▶ [Task objective]: Reproduce the listing exactly, please, with every line intact.
··· Data below ···
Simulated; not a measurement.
{"title": "A matched pair for the selective deposition of Mo: Mo(CO)₆, with benzotriazole as the inhibitor, on Mo(110) and on Si₃N₄", "precursor": "Mo(CO)₆ [hexacarbonylmolybdenum]", "inhibitor": "benzotriazole", "co-reactant": "H₂ [hydrogen]", "series": ["Selective deposition: Mo(CO)₆ [hexacarbonylmolybdenum], after each inhibitor, on two surfaces. The first is bare Mo(110), and the second is amorphous Si₃N₄ with 4.3 NH₂ and 4.3 NH per nm²"], "method": "Plane-wave PAW DFT, on periodic slabs. Learned potentials quenched any glass and proposed the poses and paths, and r²SCAN+rVV10 refined the lowest, so it gives the structures, bond lengths and charges. The other functionals' energies are single points on those structures, with hybrids only where the slab has a gap. A lower pose or path may exist, and only a few sorts of first reaction were searched. On a layer those were up to three sorts at what is left of the surface, and one attack on the inhibitor.", "known_errors": "Such calculations failed our test of whether they predict a measured selectivity. A kinetic rule, which we fixed beforehand, turned their energies into a call of growth on one surface, on the other, or with no selectivity. It was right for 22 of 50 published cases (44%), where always saying “no selectivity” is right for 25. Of the 25 selective cases it got 6 and had 3 backwards, and it called 9 of the other 25 selective. Where all the functionals agreed it was right for 19 of 38. On 24 further cases it got 11, as does that same guess. This tests the slabs, the energies and that rule together, and says nothing of any one energy's accuracy. The simpler comparisons of rates that are given here weren't tested themselves, and neither they nor the methods' agreement should be read as a forecast 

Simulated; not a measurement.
{"formula": "Rb3SbSe3", "space_group": "P2_13", "property": "relaxed structure and formation energy", "method": {"name": "r²SCAN+rVV10", "program": "dft"}, "notes": ["A learned potential took the relaxation's first steps, and DFT finished it. No distortion of lower symmetry was looked for, except any that an order of spins or orbitals brings, so the crystal may be unstable against one.", "The values with spin–orbit coupling rest on a further run, with no atom moved. All the others leave it out.", "The hull is built from a list of measured and predicted phases of these elements, in the same method. Most of those were relaxed by a learned potential and then loosely by DFT, which in a few left the potential's cell as it was.", "A label such as Rb1 counts that element's sites, in the structure's order.", "The formation energy is relative to bcc Rb, rhombohedral Sb and trigonal Se.", "Our list of phases has no other structure of this formula, so none was compared.", "The gap in r²SCAN+rVV10 is typically 20 to 30% too narrow, by our tests."], "values": {"formation_energy_eV_per_atom": -1.128, "energy_above_hull_meV_per_atom": 0, "cohesive_energy_eV_per_atom": 3.04, "band_gap_eV": 2.64, "gap_is_direct": true, "least_direct_gap_eV": 2.64, "density_g_per_cm3": 3.97, "volume_Å3_per_atom": 36.74, "magnetic_order": "none", "formation_energy_with_spin_orbit_eV_per_atom": -1.126, "band_gap_with_spin_orbit_eV": 2.56, "least_direct_gap_with_spin_orbit_eV": 2.56, "dimensions_of_bonding": 3, "is_polar": false, "nearest_neighbours_Å": {"Sb–Se": 2.58, "Rb–Se": 3.37}, "neighbours": {"Rb1": "6 Se (3 at 3.63 and 3 at 3.73 Å) [RbSe₆ octahedron, angles 84 to 105°]", "Rb2": "6 Se (3 at 3.38 and 3 at 3.52 Å) [RbSe₆ octahedron, angles 69 to 106°]", "Rb3": "6 Se (3 at 3.37 and 3 at 3.54 Å)", "Sb": "3 Se at 2.58 Å [SbSe₃ trigonal pyramid]", "Se": "1 Sb at 2.58 Å and 6 Rb at 3.37 to 3.73 Å"}, "shortest_distances_of_other_pairs_Å": {"Rb–Sb": 3.79, "Rb–Rb": 3.95}, "lowest_mixture_of_other_formulas": [{"formula": "Rb3SbSe4", "space_group": "Pnma", "share_of_atoms": 0.686, "formation_energy_eV_per_atom": -1.032, "structure_is_from": "the Materials Project"}, {"formula": "Rb2Se", "space_group": "Pnma", "share_of_atoms": 0.257, "formation_energy_eV_per_atom": -1.264, "structure_is_by_analogy": true}, {"formula": "Sb", "share_of_atoms": 0.057}], "energy_above_that_mixture_meV_per_atom": -95}, "measured": ["Measured at an unlisted temperature: a = 10.152 Å (Bronger et al., Zeitschrift für anorganische und allgemeine Chemie 625, 435, 1999; COD 1520907). The relaxed volume is 1.7% smaller. In the measured cell, the relaxed fractional coordinates put every atom within 0.06 Å of its measured place.", "Measured: volume 37.37 Å³/atom (diffraction)."], "structure": {"cell": {"a": 10.095}, "sites": [["Rb", "4a", 0.0733, 0.0733, 0.0733], ["Rb", "4a", 0.3126, 0.3126, 0.3126], ["Rb", "4a", 0.8196, 0.8196, 0.8196], ["Sb", "4a", 0.5293, 0.5293, 0.5293], ["Se", "12b", 0.0036, 0.2135, 0.3965]], "relaxed_in": "r²SCAN+rVV10", "before_relaxation": {"source": "a measured one from the Crystallography Open Database", "space_group": "P2_13", "cell": {"a": 10.152}, "sites": [["Rb", "4a", 0.074, 0.074, 0.074], ["Rb", "4a", 0.3117, 0.3117, 0.3117], ["Rb", "4a", 0.8163, 0.8163, 0.8163], ["Sb", "4a", 0.528, 0.528, 0.528], ["Se", "12b", 0.005, 0.2117, 0.4]]}}, "notes_on_the_results": {"notes": ["The Rb₂Se in the mixture lies 3 meV per atom below a measured form, which is in space group Fm-3m (COD 1535077).", "The relaxed crystal is itself among the listed phases, one from the Materials Project, and the Materials Project or the COD lists a sample in its space group.", "No moments survive from a start with parallel spins.", "The band gap is direct, at a point near k = (0.39, 0, 0). The conduction bands are as low at a point near k = (0.44, 0.44, 0.44), to within 0.01 eV. Here k is in the reciprocal axes of the conventional cell."], "on_the_method": {"known_error": "On compounds with a large volume per atom in our tests, it missed measured formation enthalpies by 0.06 eV per atom and volumes by 1.7% on average. Its competing phases and elements may have used any of our builds. Put on one zero, their energies agreed within 0.13 meV per atom in nine of ten, but about one magnetic run in fifty ended in another state."}}, "run_times": {"relaxation_and_ground_state": ["r²SCAN+rVV10 single point (28 atoms, 3×3×3 k-mesh, spin-polarised): 19 s on 16 vCPUs (AMD EPYC).", "r²SCAN+rVV10 single point (28 atoms, 2×2×2 k-mesh): 22 s on 4 vCPUs (AMD EPYC).", "r²SCAN+rVV10 relaxation, 2 runs (28 atoms): 20 s (54 k-points, 2 steps) and 31 s (3×3×3 k-mesh, 7 steps) on 16 vCPUs (AMD EPYC).", "r²SCAN+rVV10 single point with band energies, 4 runs (28 atoms, 3×3×3 k-mesh): from 13 s (bands at 4 k-points) to 35 s (bands at 22 k-points) on 16 vCPUs (AMD EPYC), summing to 1.8 min.", "r²SCAN+rVV10+SOC single point with band energies, 2 runs (28 atoms, 2×2×2 k-mesh, bands at 10 k-points): 47 to 70 s each on 16 vCPUs (AMD EPYC).", "Together these used 80 vCPU-minutes."]}}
···
▶ [Answer]:
Simulated; not a measurement.
{"title": "A matched pair for the selective deposition of Mo: Mo(CO)₆, with benzotriazole as the inhibitor, on Mo(110) and on Si₃N₄", "precursor": "Mo(CO)₆ [hexacarbonylmolybdenum]", "inhibitor": "benzotriazole", "co-reactant": "H₂ [hydrogen]", "series": ["Selective deposition: Mo(CO)₆ [hexacarbonylmolybdenum], after each inhibitor, on two surfaces. The first is bare Mo(110), and the second is amorphous Si₃N₄ with 4.3 NH₂ and 4.3 NH per nm²"], "method": "Plane-wave PAW DFT, on periodic slabs. Learned potentials quenched any glass and proposed the poses and paths, and r²SCAN+rVV10 refined the lowest, so it gives the structures, bond lengths and charges. The other functionals' energies are single points on those structures, with hybrids only where the slab has a gap. A lower pose or path may exist, and only a few sorts of first reaction were searched. On a layer those were up to three sorts at what is left of the surface, and one attack on the inhibitor.", "known_errors": "Such calculations failed our test of whether they predict a measured selectivity. A kinetic rule, which we fixed beforehand, turned their energies into a call of growth on one surface, on the other, or with no selectivity. It was right for 22 of 50 published cases (44%), where always saying “no selectivity” is right for 25. Of the 25 selective cases it got 6 and had 3 backwards, and it called 9 of the other 25 selective. Where all the functionals agreed it was right for 19 of 38. On 24 further cases it got 11, as does that same guess. This tests the slabs, the energies and that rule together, and says nothing of any one energy's accuracy. The simpler comparisons of rates that are given here weren't tested themselves, and neither they nor the methods' agreement should be read as a forecast 

Simulated; not a measurement.
{"formula": "Rb3SbSe3", "space_group": "P2_13", "property": "relaxed structure and formation energy", "method": {"name": "r²SCAN+rVV10", "program": "dft"}, "notes": ["A learned potential took the relaxation's first steps, and DFT finished it. No distortion of lower symmetry was looked for, except any that an order of spins or orbitals brings, so the crystal may be unstable against one.", "The values with spin–orbit coupling rest on a further run, with no atom moved. All the others leave it out.", "The hull is built from a list of measured and predicted phases of these elements, in the same method. Most of those were relaxed by a learned potential and then loosely by DFT, which in a few left the potential's cell as it was.", "A label such as Rb1 counts that element's sites, in the structure's order.", "The formation energy is relative to bcc Rb, rhombohedral Sb and trigonal Se.", "Our list of phases has no other structure of this formula, so none was compared.", "The gap in r²SCAN+rVV10 is typically 20 to 30% too narrow, by our tests."], "values": {"formation_energy_eV_per_atom": -1.128, "energy_above_hull_meV_per_atom": 0, "cohesive_energy_eV_per_atom": 3.04, "band_gap_eV": 2.64, "gap_is_direct": true, "least_direct_gap_eV": 2.64, "density_g_per_cm3": 3.97, "volume_Å3_per_atom": 36.74, "magnetic_order": "none", "formation_energy_with_spin_orbit_eV_per_atom": -1.126, "band_gap_with_spin_orbit_eV": 2.56, "least_direct_gap_with_spin_orbit_eV": 2.56, "dimensions_of_bonding": 3, "is_polar": false, "nearest_neighbours_Å": {"Sb–Se": 2.58, "Rb–Se": 3.37}, "neighbours": {"Rb1": "6 Se (3 at 3.63 and 3 at 3.73 Å) [RbSe₆ octahedron, angles 84 to 105°]", "Rb2": "6 Se (3 at 3.38 and 3 at 3.52 Å) [RbSe₆ octahedron, angles 69 to 106°]", "Rb3": "6 Se (3 at 3.37 and 3 at 3.54 Å)", "Sb": "3 Se at 2.58 Å [SbSe₃ trigonal pyramid]", "Se": "1 Sb at 2.58 Å and 6 Rb at 3.37 to 3.73 Å"}, "shortest_distances_of_other_pairs_Å": {"Rb–Sb": 3.79, "Rb–Rb": 3.95}, "lowest_mixture_of_other_formulas": [{"formula": "Rb3SbSe4", "space_group": "Pnma", "share_of_atoms": 0.686, "formation_energy_eV_per_atom": -1.032, "structure_is_from": "the Materials Project"}, {"formula": "Rb2Se", "space_group": "Pnma", "share_of_atoms": 0.257, "formation_energy_eV_per_atom": -1.264, "structure_is_by_analogy": true}, {"formula": "Sb", "share_of_atoms": 0.057}], "energy_above_that_mixture_meV_per_atom": -95}, "measured": ["Measured at an unlisted temperature: a = 10.152 Å (Bronger et al., Zeitschrift für anorganische und allgemeine Chemie 625, 435, 1999; COD 1520907). The relaxed volume is 1.7% smaller. In the measured cell, the relaxed fractional coordinates put every atom within 0.06 Å of its measured place.", "Measured: volume 37.37 Å³/atom (diffraction)."], "structure": {"cell": {"a": 10.095}, "sites": [["Rb", "4a", 0.0733, 0.0733, 0.0733], ["Rb", "4a", 0.3126, 0.3126, 0.3126], ["Rb", "4a", 0.8196, 0.8196, 0.8196], ["Sb", "4a", 0.5293, 0.5293, 0.5293], ["Se", "12b", 0.0036, 0.2135, 0.3965]], "relaxed_in": "r²SCAN+rVV10", "before_relaxation": {"source": "a measured one from the Crystallography Open Database", "space_group": "P2_13", "cell": {"a": 10.152}, "sites": [["Rb", "4a", 0.074, 0.074, 0.074], ["Rb", "4a", 0.3117, 0.3117, 0.3117], ["Rb", "4a", 0.8163, 0.8163, 0.8163], ["Sb", "4a", 0.528, 0.528, 0.528], ["Se", "12b", 0.005, 0.2117, 0.4]]}}, "notes_on_the_results": {"notes": ["The Rb₂Se in the mixture lies 3 meV per atom below a measured form, which is in space group Fm-3m (COD 1535077).", "The relaxed crystal is itself among the listed phases, one from the Materials Project, and the Materials Project or the COD lists a sample in its space group.", "No moments survive from a start with parallel spins.", "The band gap is direct, at a point near k = (0.39, 0, 0). The conduction bands are as low at a point near k = (0.44, 0.44, 0.44), to within 0.01 eV. Here k is in the reciprocal axes of the conventional cell."], "on_the_method": {"known_error": "On compounds with a large volume per atom in our tests, it missed measured formation enthalpies by 0.06 eV per atom and volumes by 1.7% on average. Its competing phases and elements may have used any of our builds. Put on one zero, their energies agreed within 0.13 meV per atom in nine of ten, but about one magnetic run in fifty ended in another state."}}, "run_times": {"relaxation_and_ground_state": ["r²SCAN+rVV10 single point (28 atoms, 3×3×3 k-mesh, spin-polarised): 19 s on 16 vCPUs (AMD EPYC).", "r²SCAN+rVV10 single point (28 atoms, 2×2×2 k-mesh): 22 s on 4 vCPUs (AMD EPYC).", "r²SCAN+rVV10 relaxation, 2 runs (28 atoms): 20 s (54 k-points, 2 steps) and 31 s (3×3×3 k-mesh, 7 steps) on 16 vCPUs (AMD EPYC).", "r²SCAN+rVV10 single point with band energies, 4 runs (28 atoms, 3×3×3 k-mesh): from 13 s (bands at 4 k-points) to 35 s (bands at 22 k-points) on 16 vCPUs (AMD EPYC), summing to 1.8 min.", "r²SCAN+rVV10+SOC single point with band energies, 2 runs (28 atoms, 2×2×2 k-mesh, bands at 10 k-points): 47 to 70 s each on 16 vCPUs (AMD EPYC).", "Together these used 80 vCPU-minutes."]}}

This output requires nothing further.